Q: I'm going to guess that Marla Hooch is the character you are most often recognized for.

A: That is correct. To this day, every day. People say, "You look so much like that girl from that movie" or they just come right up to me and say, "You were Marla Hooch." A lot of them add, "You're so pretty in real life." That's very sweet when they say that. I get a lot of "That movie changed my life" from young women. So many of us don't feel like the pretty one or the popular one. It's brought up beauty issues in society for a lot of people. I am working on a documentary dealing with this issue. I have had entire teams of softball players of young women who watch it. The amount of people who love this movie astounds me. I went to a baseball signing with some of the original players at a tournament, and there was literally a line about a mile long. They are so emotional about it.

Q: Which actor(s) would you nominate for the Character Actor Hall of Fame?

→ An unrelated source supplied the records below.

Computed values

Q: What does HSE06 on r2SCAN geometries give for a Ga atom (bonded to 4 O; 3.00 Å from the defect) at interstitial H (charge +1; as a hydroxyl; nearest metals Ga at 2.4 Å, Zn at 2.5 Å, Zn at 2.7 Å, Zn at 2.8 Å and Ga at 3.0 Å) in amorphous InGaZnO4 (a-InGaZnO4) (remark: such values missed their lab check; a learned potential made the glass)?
A: The NQCC C_Q for Ga-71 is 23.3 MHz.

Q: What does transition-state theory on r2SCAN+rVV10 give for one triplet O2 molecule in densified amorphous SiO2 (remark: not checked against measurements; the glass is a bond-switching model; the search can miss sites where the gas takes an electron or reacts; uncertain by an order of magnitude or more; a real film may be far more permeable; in some cells a lower path may be missing)?
A: The log10 of the permeability coefficient in mol/(m·s·Pa) at infinite dilution and 25 °C, median over 5 simulation cells is -42.0, the log10 of the permeability coefficient in mol/(m·s·Pa) at infinite dilution and 200 °C, median over 5 simulation cells is -32.3, the log10 of the permeability coefficient in mol/(m·s·Pa) at infinite dilution and 400 °C, median over 5 simulation cells is -27.3 and the log10 of the permeability coefficient in mol/(m·s·Pa) at infinite dilution and 900 °C, median over 5 simulation cells is -22.2.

Calculated properties

pyroxene-type BiGaO3(010)
functional: band alignment in G0W0 (on r2SCAN's bands)
G0W0 limiting barrier height from GaAs: 0.13 eV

Formula  Symmetry  Functional  Distance from magnesium to the furthest atom in its first coordination sphere [Å]
magnesium aluminum arsenide Mg10AlAs  Amm2, #38  PBEsol  3.272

DFT results

ordered Hf₀.₅Ti₀.₅S₂ [P4̄m2]
functional: r2SCAN+SOC
average electron effective mass: 0.21 mₑ

ScGa₂AlO₆ [Cm], biaxial ε_∥ = +3%, (001) plane
functional: LDA
average electron effective mass: 0.35 mₑ

MgCl₂ (magnesium chloride), 2D sheet
functional: PBE+D3(BJ)
average electron effective mass: 0.41 mₑ

WO3 [Cmcm], +4.5% shear strain between [001] and [100]
functional: r2SCAN
average electron effective mass: 0.38 mₑ
experiment: unstrained WO3 (P21/c): electron mass 0.9 m_e (298 K, approximate value)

DFT results

Compound & Symmetry & Theory & Atomic volume [Å³ per atom] & observed \\
\hline
AcZnGeI & R$\bar{3}$m & r2SCAN+rVV10 & 31 & - \\
Ca$_4$PtIn & C2/c & r2SCAN & 30 & - \\
Sc$_2$Pt$_4$AlSi$_3$ & P$\bar{4}$m2 & r2SCAN & 16 & - \\
scheelite-type LuPO$_4$ & - & r2SCAN & 10 & LuPO4 (I41/amd): volume = 11.45 Å³/atom (diffraction) \\
AgAuBr3 & P-1 & r2SCAN+rVV10 & 27 & - \\
CaZrB$_4$ & P6/mmm & r2SCAN & 11 & - \\
C3H9IN6O & P-1 & r2SCAN+rVV10 & 10 & volume = 11.02 Å³/atom (293 K, diffraction) \\
C3H4AgN3 & Pna21 & r2SCAN+rVV10 & 10 & volume = 10.56 Å³/atom (293 K, diffraction) \\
Computed values

Task: estimate the PBE0-D3(BJ)/SMD//B3LYP-D4 result for aqueous-phase scission of the tin–oxygen bond in Sn(OH)3-OSn(OH)3 (a molecular model for SnO2) by HF (extra explicit waters: 2, etchant: 1 M, path: new group binds to the metal first) (remark: this method missed its lab check; the metal has fewer neighbors than in many solids, so may react far more easily than its film; the metal may hold too few waters; ωB97M-V's barriers on metals are below measured ones; forms with a further bridge, which can be much lower, were left out).
Answer: activation free energy at 25 °C (largest rise from the reactants or any earlier minimum) 39.5 kJ mol⁻¹ and per-bond log10 TST rate (rate in s⁻¹) for 1 M etchant at T = 25 °C 5.9

Task: estimate the DFT (PBEsol) result for the band of the bend of OH bonded to Hf and Si (mixed with the bend of OH bonded to Si; motion of the slab's own bonds; 2 modes per cell) at the reacting site after the step Hf-O-H* + SiH3(NiPr2) → Hf-O-SiH3* + HNiPr2 (earlier: HfCl4 binds at O-H and loses Cl as HCl, then H2O replaces the grafted group's Cl with OH, releasing HCl (three times)) on Q³ α-cristobalite SiO2(101) surface (4.9 SiOH nm⁻²) (1.6 nm² per periodic cell) (remark: not checked against measurements; the product may have lower forms; rough, from few k-points).
Answer: IIR per cell (in-plane, x + y) 350 km/mol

When ordered In0.4Al0.6As (Imm2) is calculated with PBE0@PBE, the theoretical band gap E_g is 2.25 eV.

A: I would nominate Margaret Rutherford, who I adore. I love Helen Mirren. I really like Melissa McCarthy. She's genius. I think Sarah Silverman is genius. Some of the young women coming up right now in comedy are so refreshing. Kristen Wiig, Tina Fey, Amy Poehler are all so brilliant.

Q: What's an archetypal character role you have played often?

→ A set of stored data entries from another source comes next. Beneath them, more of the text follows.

When H4SnNCl3 in R3 (at 1.5 GPa) is calculated with LDA, the calculated smallest direct gap is 1.214 eV.
When Cd3Mg2S4Te in R3m is calculated with r2SCAN, the calculated smallest direct gap is 1.004 eV.
When Rb2LiGaF6 in Fm-3m is calculated with HSE12, the calculated smallest direct gap is 9.530 eV.
We ran GW (G0W0@r2SCAN) on SiGe in Imm2 and found that its calculated smallest direct gap is 0.925 eV.
When KScS2 in R-3m is calculated with PBEsol, the calculated smallest direct gap is 2.417 eV.
When K2PbI4 in C2/m is calculated with r2SCAN+SOC, the calculated smallest direct gap is 2.268 eV.
We ran r2SCAN+D3(BJ) on Lu3AlC2F4 in Cm and found that its calculated smallest direct gap is 1.758 eV.
When KNa2Au3SbP in R3m is calculated with MS2, the calculated smallest direct gap is 0.572 eV.
When KInO2 in P-3m1 is calculated with DD-r2SCANH, the calculated smallest direct gap is 4.977 eV.
We ran r2SCAN on MgMoN2 in P63/mmc (+2.25% shear strain between [0001] and [11-20]) and found that its calculated smallest direct gap is 1.778 eV.
We ran HSE06 on LiIn2SbTe2 in I-4m2 (-1.5% biaxial strain in the (110) plane) and found that its calculated smallest direct gap is 1.079 eV, its E_strained − E_unstrained is 1.985 meV/atom and its mean in-plane normal stress in the tension-positive convention is -0.637 GPa.
When monoclinic Cu2SiS3 in Cc (+3.6% uniaxial strain along [001]) is calculated with PBE0, the calculated smallest direct gap is 2.914 eV, the E_strained − E_unstrained is 7.337 meV/atom and the stress along the uniaxial loading direction (positive for tension) is 3.698 GPa. As measured, unstrained Cu2SiS3 (Cc) has a band gap of 2.56 eV (powder).
When Na2PbHgCl6 in R3 (+0.75% uniaxial strain along [1-100]) is calculated with HSEsol+SOC, the calculated smallest direct gap is 3.540 eV.
When SrGaPO in P3m1 (on the lattice of BaGaPO) is calculated with ωB97X, the calculated smallest direct gap is 6.602 eV.
When TlPbTeBr in R3m (on the lattice of TlPbTeCl) is calculated with HSE06, the calculated smallest direct gap is 1.249 eV.
When tetragonal SrTiO3 in I4/mcm (+2% uniaxial strain along [100], other dimensions held) is calculated with LDA, the calculated smallest direct gap is 1.746 eV. As measured, unstrained SrTiO3 (perovskite, I4/mcm) has a band gap of 3.26 eV (single crystal, 3 K, optical absorption).
We ran HSE06 on Li2LaScTe4 in P2/m and found that its calculated smallest direct gap is 1.546 eV.
We ran GW (G0W0@HSE06) on Cd4SSe3 in Pm (+1.6% biaxial strain in the (001) plane, other dimensions held) and found that its calculated smallest direct gap is 1.629 eV.
When Al2Se2Te in I41md is calculated with PBEsol, the calculated smallest direct gap is 2.425 eV.
When CsCu2RhCl6 in R-3 (at 6 GPa) is calculated with PBEsol, the calculated smallest direct gap is 0.818 eV.
When Mg2CdZn2S5 in I-4m2 (-1.5% biaxial strain in the (001) plane) is calculated with PBEsol, the calculated smallest direct gap is 2.177 eV.
We ran PBEsol on GaAl2As3 in P3m1 (-2% biaxial strain in the (10-10) plane) and found that its calculated smallest direct gap is 1.042 eV.
We ran PBEsol0 on HfTi2Fe3Al6 in Imm2 and found that its calculated smallest direct gap is 1.720 eV.
We ran HSE06 on KGaSnS4 in I-4 and found that its calculated smallest direct gap is 3.536 eV. Experimentally, KGaSnS4 (cubic, Pa-3) has a band gap of 2.1 eV.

Computed values

cubic AgAl₅S₈ (#216) / r2SCAN / phonon free energy at 50 K 49 meV atom⁻¹ / phonon free energy at 100 K 47 meV atom⁻¹ / phonon free energy at 200 K 36 meV atom⁻¹ / phonon free energy at 298 K 15 meV atom⁻¹ / phonon free energy at 600 K -87 meV atom⁻¹ / phonon free energy at 1000 K -280 meV atom⁻¹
First-principles data

Na₂CoAlO₄ [C2/m] | PBEsol | formation energy per atom -2.01 eV per atom
rutile HfO₂ [P4₂/mnm], (1 0 0) surface, 7.2-Å-thick slab | LDA (remark: doubtful: it includes the strain energy of another functional's geometry) | surface formation energy 1.67 J/m2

A; I've played lots of character-y roles, but I play average gals who are looking for love a lot (laughs).

Q: What's a character part that you would like to play?

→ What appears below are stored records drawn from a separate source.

formula & symmetry & case & measured & functional & remark & result \\
\hline
ordered In$_{0.75}$Ga$_{0.25}$Te & - & atomically thin sheet, +4.5% equibiaxial in-plane strain & - & PBE & doubtful & harmonic average of the effective mass of holes over crystal directions 1.101 m_e; energy difference ΔE with respect to the unstrained lattice 23.68 meV/atom \\
Na$_{6}$CS & P-6m2 & - & - & PBEsol & - & ΔH$_{f}$ 0.15 eV atom⁻¹ \\
ordered Cd$_{0.5}$Zn$_{0.5}$F$_{2}$ & I4$_{1}$/amd & - & - & PBE & - & conduction-band effective mass 0.37 m_e \\
MgCr$_{2}$O$_{4}$ & Fd-3m & constrained to the MgTi$_{2}$O$_{4}$ lattice & unstrained MgCr2O4 (Fd-3m): ordered moment 2.63 μB (for Cr, 4.2 K) & PBEsol & - & Hill shear modulus 74.41 GPa; isotropic Young's modulus in the Voigt–Reuss–Hill (VRH) scheme 193.0 GPa; elastic constant C$_{11}$ 227.6 GPa; elastic constant C$_{12}$ 123.9 GPa; elastic constant C$_{44}$ 94.78 GPa; maximum spin magnetic moment on a single atom 2.430 μB \\
PbSi$_{3}$C$_{2}$Ge$_{2}$ & P3m1 & - & - & WC & - & density of states within about 0.2 eV of the Fermi energy 0.174 states/eV per atom \\
GeBi$_{2}$Ga$_{2}$Te$_{7}$ & P-3m1 & - & - & PBE & - & density of states within about 0.4 eV of the Fermi energy 0.349 states/eV per atom \\
BaSrHf2O6 & P4/mmm & -2% biaxial strain in the (100) plane & - & PET-OMat-S (machine-learned potential) & - & cell volume per atom 14.1 A^3/atom \\
sylvanite (AuAgTe$_{4}$) & - & - & - & MACE-MPA-0 (machine-learned potential) & - & ΔH$_{f}$ -0.10 eV atom⁻¹ \\
ordered Sn$_{0.5}$Ge$_{0.5}$Se & - & atomically thin sheet, +3% equibiaxial in-plane strain & - & LDA & - & energy difference ΔE with respect to the unstrained lattice 12.91 meV/atom; mean normal membrane stress (tension positive) 3.007 N/m \\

A: Where do I begin? I've always wanted to do an Irish sister part in "Dancing at Lughnasa." The character-ier the better. I like to play women who are somewhat not liked that make you feel sorry for them.

Q: Most unusual character/costume/location/prop?

A: I had to wear a crocodile outfit when I played the crocodile in "Peter Pan." I helped my mom make it. I had to wear a Santa Claus suit in "Robin Hood: Men in Tights." It was extremely warm. When I went to the audition they told me to stuff clothing in my sleeves. I went out and got a Santa suit from a rental shop and went completely dressed as the character. I put my hair up and I walked in the door to meet Mel (Brooks) as the character, and he hired me on the spot. It is a very dicey thing to do, but it worked out. I would love Mel Brooks to do this as a musical. I would love to do this onstage. Hey Mel, I'm ready!

Q: Has being from Chicago helped in your career?

A: Yes. Chicago is a very well-respected theater town. Having that on my resume has given me a deeper sense of what kind of actor I am. Also, I really think after traveling the United States these last nine years with "Menopause" I really have grown to appreciate who I am because of where I grew up. I'm generalizing here, but to me Chicagoans are a very real, warm-hearted kind of people. There's no B.S., no pretension, you get what you get. I think that's very well respected — especially in the film business.